Sunday, May 4, 2014

2GUNS & WE'RE THE MILLERS

So I caught these two movies the other night when I needed a little light diversion and as flawed as they were, it worked. Mostly because they satisfied the conventions of their genres—romantic comedy and action—and had cast members that were fun to watch.


Watching Mark Wahlberg and Denzel Washington work out on screen was like catching a great jazz guitarist and a great rock guitarist jam competitively. Washington is at his best as the louche seen-it-all veteran of violence and deceit, who still gets deceived, while Wahlberg is an unstoppable force of energy and relentless riffing on his prowess who also gets tricked into leaving home without it.

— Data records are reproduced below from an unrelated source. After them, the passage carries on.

Predictions of a model fitted to DFT:

[ML-hybrid DFT (HSE06)] Ce2TeS2 [P-3m1], Ce on Te's site (remark: further charges may be stable): (+/0) charge transition level above the VBM = 1.64 eV
[ML-hybrid DFT (HSE06)] BaLaOP [P4/nmm], V_P (remark: further charges may be stable): (+/0) charge transition level above the VBM = 1.24 eV
[ML-DD-RSH-CAM] Sr2YTaO6 [P21/c], Y on Sr's site (remark: further charges may be stable): (+/0) charge transition level above the VBM = 6.15 eV
[ML-DD-RSH-CAM] CdCu2Se2SiTe2 [Fmm2], Ni_Cu (remark: further charges may be stable): (+/0) charge transition level above the VBM = 1.08 eV
[ML-r²SCAN+rVV10 with HSE06 band edges] In2S4Sr [Fddd], S_In (remark: further charges may be stable): (+/0) charge transition level above the VBM = 1.24 eV
[ML-hybrid DFT (HSE06)] Ca3SiO [Imma], Nd on Ca's site (remark: further charges may be stable; 4f levels left out): (+/0) charge transition level above the VBM = 0.56 eV
[ML-hybrid DFT (HSE06)] HgSe3Zn2 [Cc], vanadium on the zinc site (remark: further charges may be stable): (+/0) charge transition level above the VBM = 1.19 eV
[ML-r²SCAN with HSE06 band edges] In2SiN3 [Ccce], N vacancy (remark: further charges may be stable): (+/0) charge transition level above the VBM = 1.50 eV
[ML-r²SCAN+rVV10 with HSE06 band edges] I3Na [Pnma], Se_I (remark: further charges may be stable): (+/0) charge transition level above the VBM = 0.79 eV
[ML-DD-RSH-CAM] Al2CS [P-4m2], F_S (remark: further charges may be stable): (+/0) charge transition level above the VBM = 1.30 eV
[ML-r²SCAN with HSE06 band edges] BiBeVO5 [P21/c], N on O's site (remark: further charges may be stable): (+/0) charge transition level above the VBM = 0.99 eV
[ML-hybrid DFT (HSE06)] NaO2Sc [P6_3/mmc], O_i (remark: further charges may be stable): (+/0) charge transition level above the VBM = 0.72 eV
[ML-DD-RSH-CAM] InLaO3 [Pnma], V_O (remark: further charges may be stable): (+/0) charge transition level above the VBM = 3.60 eV
[ML-DD-RSH-CAM] GaSi4As [P63mc], As on Si's site (remark: further charges may be stable): (+/0) charge transition level above the VBM = 1.08 eV
[ML-hybrid DFT (HSE06)] CuInSSe [Cc], H_i (remark: further charges may be stable): (+/0) charge transition level above the VBM = 0.99 eV
[ML-DD-RSH-CAM] ZnCd7O8 [P3m1], Ru on Zn's site (remark: further charges may be stable): (+/0) charge transition level above the VBM = 2.21 eV
[ML-DD-RSH-CAM] PtSeSn [Pca2_1], Cl_Se (remark: further charges may be stable): (+/0) charge transition level above the VBM = 0.54 eV
[ML-r²SCAN+rVV10 with HSE06 band edges] Cd4SeS3 [Pmn21], interstitial S (remark: further charges may be stable): (+/0) charge transition level above the VBM = 0.50 eV
[ML-r²SCAN with HSE06 band edges] Ba2CO4 [Pnma], Ba_i (remark: further charges may be stable): (+/0) charge transition level above the VBM = 4.79 eV
[ML-DD-RSH-CAM] BaClO3V [Pnma], Mo_V (remark: further charges may be stable): (+/0) charge transition level above the VBM = 3.31 eV
[ML-DD-RSH-CAM] BaCaF4 [Cmc2_1], V_Ba (remark: further charges may be stable): (+/0) charge transition level above the VBM = 2.68 eV
[ML-r²SCAN+rVV10 with HSE06 band edges] GaAl2Sb3 [Cc], Sb vacancy (remark: further charges may be stable): (+/0) charge transition level above the VBM = 0.48 eV
[ML-hybrid DFT (HSE06)] Cu2GaInS4 [I-4], vanadium on the indium site (remark: further charges may be stable): (+/0) charge transition level above the VBM = 0.01 eV
[ML-hybrid DFT (HSE06)] As2S3 [P21/c], F on S's site (remark: further charges may be stable): (+/0) charge transition level above the VBM = 1.35 eV
[ML-hybrid DFT (HSE06)] monoclinic CaGa2O4, Ca_i (remark: further charges may be stable): (+/0) charge transition level above the VBM = 4.94 eV
[ML-hybrid DFT (HSE06)] Te3Y2 [P-1], H_i (remark: further charges may be stable): (+/0) charge transition level above the VBM = 0.83 eV
[ML-hybrid DFT (HSE06)] AsCd6F3O12P2 [Pna2_1], Sb_Cd (remark: further charges may be stable): (+/0) charge transition level above the VBM = 3.63 eV
[ML-hybrid DFT (HSE06)] BaMg3TiN4 [Cm], K on Ba's site (remark: further charges may be stable): (+/0) charge transition level above the VBM = 0.05 eV
[ML-hybrid DFT (HSE06)] P4Sn3 [P-43m], P_Sn (remark: further charges may be stable): (+/0) charge transition level above the VBM = 1.11 eV
[ML-r²SCAN with HSE06 band edges] Cd3MgO4 [P-43m], H_i (remark: further charges may be stable): (+/0) charge transition level above the VBM = 1.81 eV
[ML-r²SCAN with HSE06 band edges] cotunnite-type CaF2, La_Ca (remark: further charges may be stable): (+/0) charge transition level above the VBM = 8.55 eV
[ML-r²SCAN with HSE06 band edges] Ga2O3 [Pccn], Ge_Ga (remark: further charges may be stable): (+/0) charge transition level above the VBM = 4.28 eV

The plot points are mostly ridiculous, and outdo each other in implausibility, or barely plausible, but...despite way to big a demand on suspension of disbelief (would you believe Marky Mark gets to rev the engine, very loudly, of his muscle car as he pulls up to the curb in an upper-middle-class suburb and from across the street simply stare from that sore-thumb car in this neighborhood as a well guarded and cautious drug lord steps out on his porch in plain sight to hand a brief case full of money to an underling!? and then Whalberg slowly drives off, loudly revving his engine again!) from start to finish, it's still just exhilarating watching Wahlberg make Washington work to keep up.

Let alone watching Bill Paxton rip it as a heartless nasty, even if Edward James Olmos plays the drug lord as though he knows how bad the script is, and Paula Patton seems capable of only one expression no matter the situation her character finds herself in, and the always wonderful to watch Fred Ward is underused. Because between Wahlberg, Washington, Paxton and the always fun-to-hate James Marsden, again, it was worth the ride.

The stars of WE'RE THE MILLERS aren't quite as much fun to watch as Wahlberg and Washington, but Jennifer Aniston is almost always good at rom-coms (even if it's pretty impossible for me to buy her as a down-on-her-luck stripper) and Jason Sudekis does a pretty good job of playing a seemingly soulless pot dealer who gets caught in a squeeze between two much bigger drug dealers.

It seems like more than a coincidence that both these movies are driven by marijuana dealing plots. But that's the only thing they have in common. WE'RE THE MILLERS has more women. 2GUNS is a buddy action movie so there's only one main female, the Paula Patton character. MILLERS has Aniston and the very good Emma Roberts with sometimes very funny Kathryn Hahn almost as prominent.

The jokes aren't bad at times and the acting is credible and sometimes fun. But the conceit of four disparate characters coming together to create the illusion of family is actually appealing, enough to get me to see the film through and mostly enjoy it and feel satisfied at the end. Light entertainment lightly played and pulled off. There's a place for that, for which I'm usually grateful.